Tropical farmlands.  This is where I live.
Waterfalled hikes.  Also where I live.



Wednesday, June 13, 2012

Fighting Cocks, Fierce Bugs, and Classism in the DR

I bat away a melange of insects as I write this on the lawn of a school, the only place where I have internet access. On Monday, I moved to Caribe, a small rural village near the small town of Bonao; it’s about an hour and a half northwest of Santo Domingo. I live with a single family, but across the path is where her parents and sister’s family live, which makes it a very social living environment. Also, there are a lot of gregarious young children, each of which wants to show me everything they know, haha. The family’s most, shall we say, unexpected hobby is that they breed fighting cocks, and I accepted (perhaps foolishly) an invitation to observe a fight on Sunday.

The one on the left is alive, which means that he won his last fight.  The one on the right doesn't fight...yet.

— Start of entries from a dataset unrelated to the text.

Calculated properties

When ordered AlAs$_{0.5}$P$_{0.5}$ (No. 115) is calculated with PBE0 (remark: doubtful: it includes the strain energy of another functional's geometry), the energy of mixing from AlAs and AlP in the F-43m structure is 8.918 meV/atom.
When the (110) surface of Ru2PtNi (P4mm) (7.6 Å film) is calculated with r²SCAN, the density of states within about 0.2 eV of the Fermi level is 1.280 states/eV per atom.
We ran HSE06@PBE on a (100) slab of ordered Ge$_{0.25}$Si$_{0.75}$ (No. 12) (6.3 Å film with H-terminated surfaces) and found that its ionization energy is 5.18 eV.
When a neutral missing tellurium atom (site 1 of 4) in ordered W$_{0.25}$Mo$_{0.75}$Te$_{2}$ (No. 44) (periodic cell with 24 atoms) is calculated with HSE06@PBE, the calculated widest gap near the Fermi level is 0.611 eV and the calculated gap between filled and empty levels is 0.611 eV.
When aluminum incorporated on the zinc sublattice (site 1 of 3) in ordered Cd$_{0.25}$Zn$_{0.75}$O (No. 6) (1 out of 12) is calculated with GGA-PBEsol, the lattice constant a is 5.398 Å, the lattice constant b is 3.278 Å, the lattice constant c is 5.758 Å, the mean distance from the doped site to its 4 nearest neighbours is 1.806 Å and the change in volume per atom is -0.317 %.
We ran GGA-PBEsol on the (110) surface of rutile TiO2 (P42/mnm) (9.6 Å film) and found that its electron affinity is 5.97 eV. Measurements on TiO2 (rutile, P42/mnm) find an electron affinity of 4 eV (single crystal, vacuum-reduced n-type, derived using Au work function 4.9 eV, Au Schottky barrier height).
We ran GGA-PBEsol on a (001) film of CoFe (about 8 Å thick ({110} on the underlying cubic axes)) and found that its work function is 5.01 eV.
We ran r²SCAN on a neutral O vacancy (site 6 of 8) in CaCdBi4O12 (Pm) (36-atom cell, from the pure elements) (remark: doubtful: it includes the strain energy of another functional's geometry) and found that its formation energy is 1.18 eV.
When InSbTe$_{3}$ (No. 160) is calculated with PET-OMAD-S (machine-learned potential) (remark: doubtful: it includes the strain energy of another functional's geometry), the formation energy is -0.19 eV/atom.
When a neutral missing palladium atom in LiPd intermetallic (No. 187) (periodic cell with 36 atoms) is calculated with GGA-PBEsol, the density of states within about 0.4 eV of the Fermi level is 0.326 states/eV per atom.
When WAs2 (C2/m) is calculated with GGA-PBE, the lattice constant a is 9.167 Å, the lattice constant b is 3.350 Å and the lattice constant c is 7.743 Å. In the lab, it shows a = 9.079, b = 3.318, c = 7.692 Å (on the paper's own axes).
When the (010) surface of Sb4Se3Te3 (C2/m) (4.2 Å film) is calculated with revPBE, the electron affinity is 3.48 eV.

The Pied Piper of Caribe.  Only I'm the one being led.
It’s been my personal quest to accept all invitations that come my way. Because of this mantra, I have had some pretty awesome experiences throughout the three weeks I’ve been here, and I have met loads of people from different extremes of society and everything in between. Because I’m here to work in a social sciences capacity, I’ve also used this as an opportunity to ask and listen; because of a range of factors (i.e., my age, my occupation, my gender, my ethnicity, my approach - I'm not viewed as very threatening) people are generally very open to sharing their thoughts and feelings.  The disparate perspectives are starting to come together to paint a bigger picture of the social landscape of the Dominican Republic.

One thing that’s been very noticeable is the general lack of trust in others. Government and police are generally very corrupt, and social services are largely dysfunctional, from water and electricity to public schools. I think that this, in addition to a history of authoritarian rule, has contributed to a sense of competitive self dependency, which has spilled over into intergroup relationships as well. For example, Dominicans are very quick to stereotype people from different ethnic and socioeconomic backgrounds, imagining each group to be a homogenous and threatening entity. The “Other” seems to loom formidably in every conversation about social issues. What’s more is that there’s an unveiled hatred for the “Other:” stereotyping is typically pared with verbal dehumanization. When I softly challenge people’s assumptions, sometimes they rephrase, sometimes they don’t…it’s just an interesting manifestation of deeply ingrained classism that moves in all directions. People are very proud to be Dominican, but many don’t like to imagine that they share this country with other Dominicans unlike them in some way.

I’m definitely going to try to incorporate some of this observation into the peace curriculum I’m creating for the school out here. Although the levels of direct violence outside of the family are not extremely high, structural violence (i.e., inequality and inequity built into the structure of society) is a big issue here. I’m taking more of a transformational approach in both the curriculum and the workshops I'm designing, so this could work itself into the programming relatively easily. This week, I’ve been meeting with some directors and students, and I’m hoping to also meet with teachers. I’d like to progress the project with as much collaboration as possible, which I’m hoping will make the program contextually appropriate and increase its chances of sticking when I leave in eight weeks. There's a lot to do but not a lot of time to do it!

Switching gears, a couple weekends ago I traveled with some friends I made here to Isla Saona. It’s a beautiful island off the southeast coast of the Hispaniola near Bayahibe. It was a little bit of a ride to get there, but definitely worth it.

Isla Saona.

This past weekend, I went to Parque de los Tres Ojos (Park of Three Eyes) located near Santo Domingo; it’s a park with cenotes (or cave pools fed by underground rivers).

At the cenotes with Catherine, my Chilean friend.